In short, the precedence of expression array_subscript is not relevant in the resolution of 10 + arr[0], because reducing that production is not an option at this point in the parse. (Actually, it won't ever be relevant because array_subscript is effectively a postfix operator, and therefore not ambiguous. Precedence resolution only occurs when there is an ambiguity in the grammar.)

I don't know why BisonC++ is choosing to reduce the addition. Originally, I thought that it was because you put [ into some precedence level which comes before +, but apparently that is not the case. With Bison or Yacc, if [ were not in any precedence level, then it would have no declared precedence, and the precedence comparison would not be used to resolve ambiguity. If that were the case, (1) a shift-reduce conflict warning would be raised and (2) the parser would choose the shift action. And that's what happens with this grammar when tested with Bison. But BisonC++ apparently uses a default precedence, in some cases..

According to the "verbose" output generated by BisonC++, the conflicts were resolved using precedence. I haven't found any documentation for the precedence resolution algorithm used by Bisonc++, nor any note that it would be different from the algorithm used by Bison/Yacc (and, for what it's worth, required by Posix). But that doesn't mean that the documentation doesn't exist, and I'm reluctant to call this a bug without verifying what the original intent was. So I'll limit myself to saying that it is unusual.

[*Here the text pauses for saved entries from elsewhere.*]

First-principles data

## MnTi6S12 in C2/m
DFT (r2SCAN) results
formation energy: -1.51 eV per atom

## KCaCrBr6 in P-31c, trigonal
r²SCAN+U+rVV10 results
field gradient Vzz (Br): 24.6 ×10²¹ V/m²
field gradient's asymmetry (Br): 0.42
quadrupole coupling size (Br): 184 MHz
highest NQR line (Br): 94.6 MHz

## Ba(VO)2(PO4)2 in P21/c
r²SCAN+U results
volume: 13.1 Å³ per atom
lab value: volume 13.01 Å³/atom (diffraction)

## Ba2Ru2Ge2C in C2/m, monoclinic
DFT (r2SCAN) results
remark: metallic, and in good metals electrons carry most of the heat
bulk over shear modulus: 1.82
longitudinal sound speed: 4.00 km/s
transverse sound speed: 2.25 km/s
mean sound speed: 2.50 km/s
Debye temperature: 262 K
minimum lattice thermal conductivity: 0.58 W/(m K)

## Y2Mn2B2C in C2/m
DFT (r2SCAN) results
field gradient Vzz (B): 1.05 ×10²¹ V/m²
field gradient's asymmetry (B): 0.89
quadrupole coupling size (B): 1.03 MHz
highest NQR line (B): 0.582 MHz
field gradient Vzz (C): -2.03 ×10²¹ V/m²
field gradient's asymmetry (C): 0.52

## La3YSb3 in C2, monoclinic
r²SCAN+rVV10 results
states at the Fermi level per eV per atom of its element (La 5d): 1.56
states at the Fermi level per eV per atom of its element (La 4f): 0.16
states at the Fermi level per eV per atom of its element (Y 4d): 1.46
states at the Fermi level per eV per atom of its element (Sb 5s): 0.010
states at the Fermi level per eV per atom of its element (Sb 5p): 0.17

## AuCu3-type LaSn3
DFT (r2SCAN) results
plasma frequency: 7.19 eV
rms Fermi velocity: 9.39 ×10⁵ m/s
resistivity times mean free path: 9.71 ×10⁻¹⁶ Ω m²

## C4H5CoN9 in P21/c
r²SCAN+rVV10 shifted to the HSE06 gap results
refractive index at long wavelengths: 1.91
electronic permittivity: 3.67
refractive index at 589 nm: 1.99
birefringence at long wavelengths: 0.236
birefringence at 589 nm: 0.262
Abbe number: 16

Calculated properties

At the r2SCAN+rVV10 level, the (102) surface plane of AgCu2PSe4 [I-4] (remark: may be polar) shows a surface energy of 0.44 J/m^2.
According to r2SCAN, La4Y2O9 [P21/c] has a shear modulus μ of 52 GPa and a tensile modulus of 138 GPa.
According to r2SCAN, CoNi9 [Cmcm] has an average volume per atom of 10.6 Å3/atom.
At the HSE06 level, Bi2O3 [I213] shows a net magnetization of 0.00 μB/atom.
According to r2SCAN, Mg47Zn6OsN36 [P-6] has an average volume per atom of 12.4 Å3/atom.
According to HSE06, Cd2In2Se5 [Pm] has a calculated smallest valence-to-conduction band separation at the same k-point of 1.25 eV.
At the r2SCAN+rVV10 level, the (001) surface plane of CuInTiS4 [P4122] shows a surface energy of 0.61 J/m^2.
According to r2SCAN+rVV10, zinc blende magnesium selenide has a net magnetization of 0.00 μB/atom.
At the r2SCAN level, Ti9Ga4B12 [P-6m2] shows an incompressibility of 184 GPa.
At the r2SCAN level, Pt4Ge [Cmmm] shows a net magnetization of 0.00 μB/atom.
At the r2SCAN+U level, the (01-12) surface plane of SrNi4O8 [R-3m] shows a surface energy of 0.87 J/m^2.
At the r2SCAN level, Sc2Fe3Co [Cmcm] shows a theoretical density of 6.03 g/cm³, an energy relative to the most stable decomposition products of 17 meV atom⁻¹, an E_coh per atom of 4.70 eV per atom and a N(EF) of 0.35 per eV per atom.
At the r2SCAN level, TiVRe10N6 [P3m1] shows an average volume per atom of 11.2 Å3/atom.
According to r2SCAN, ThSnN [P4/nmm] has an incompressibility of 77 GPa.
At the TDDFT on the F centre (PBE0, in an embedded cluster) level, NaLiF2 [Pnma] shows an average TD-DFT excitation energy of the F-center absorption band of 4.18 eV, a position of the lowest-energy component of the F-center band from time-dependent DFT of 3.77 eV and a TD-DFT splitting of the F-centre absorption band of 0.89 eV.
According to HSE06, potassium triniobate [P21/m] has a calculated VBM–CBM gap of 3.95 eV. Experimentally, KNb3O8 (Cmcm) has an optical gap of 3.7 eV (at an unstated temperature, on a powder).
According to r2SCAN+rVV10, Ti27S52 [C2] has a theoretical density of 3.14 g/cm³, an energy relative to the most stable decomposition products of 17 meV atom⁻¹, an E_coh per atom of 5.22 eV per atom and a N(EF) of 0.39 per eV per atom.
At the r2SCAN level, stannite copper zinc silicon selenide shows a theoretical density of 5.27 g/cm³, an energy relative to the most stable decomposition products of 6 meV atom⁻¹ and an E_coh per atom of 3.49 eV per atom. Experimentally, Cu2ZnSiSe4 (orthorhombic, Pmn21) has a density of 5.22 g/cm³.
At the r2SCAN+rVV10 level, lithium orthovanadate [P-43m] shows a theoretical density of 2.73 g/cm³, an energy relative to the most stable decomposition products of 25 meV atom⁻¹ and an E_coh per atom of 5.20 eV per atom.
According to r2SCAN+rVV10, the (021) surface of Nb3I7 [Cmce] has a surface energy of 0.20 J/m^2.
According to r2SCAN, the (100) surface plane of BaGeAs2O6 [Pa-3] (remark: perhaps lowered by a distortion) has a surface energy of 0.47 J/m^2.
According to r2SCAN+rVV10, Cu8Ta2WS12 [I-42m] has a net magnetization of 0.00 μB/atom.
According to r2SCAN, Dy4Cu6S9 [P-3m1] has an E_f of -1.39 eV per atom.
At the RPBE level, Ni2GeAs [P-6m2] (slab: large) (remark: +0.62 eV on another face) shows a RPBE adsorption energy of O of 0.98 eV.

In any case, you can force bisonc++ to resolve the conflict in the way you wish by adding a precedence level for [ (which, as noted above, is the lookahead token you're interested in). Put it after the precedence of + (and all other infix and prefix operators, which I presume exist in the full grammar):

%left '+'
%left '['

(Tested, after a considerable fight with source dependencies, using BisonC++ 6.04.04.)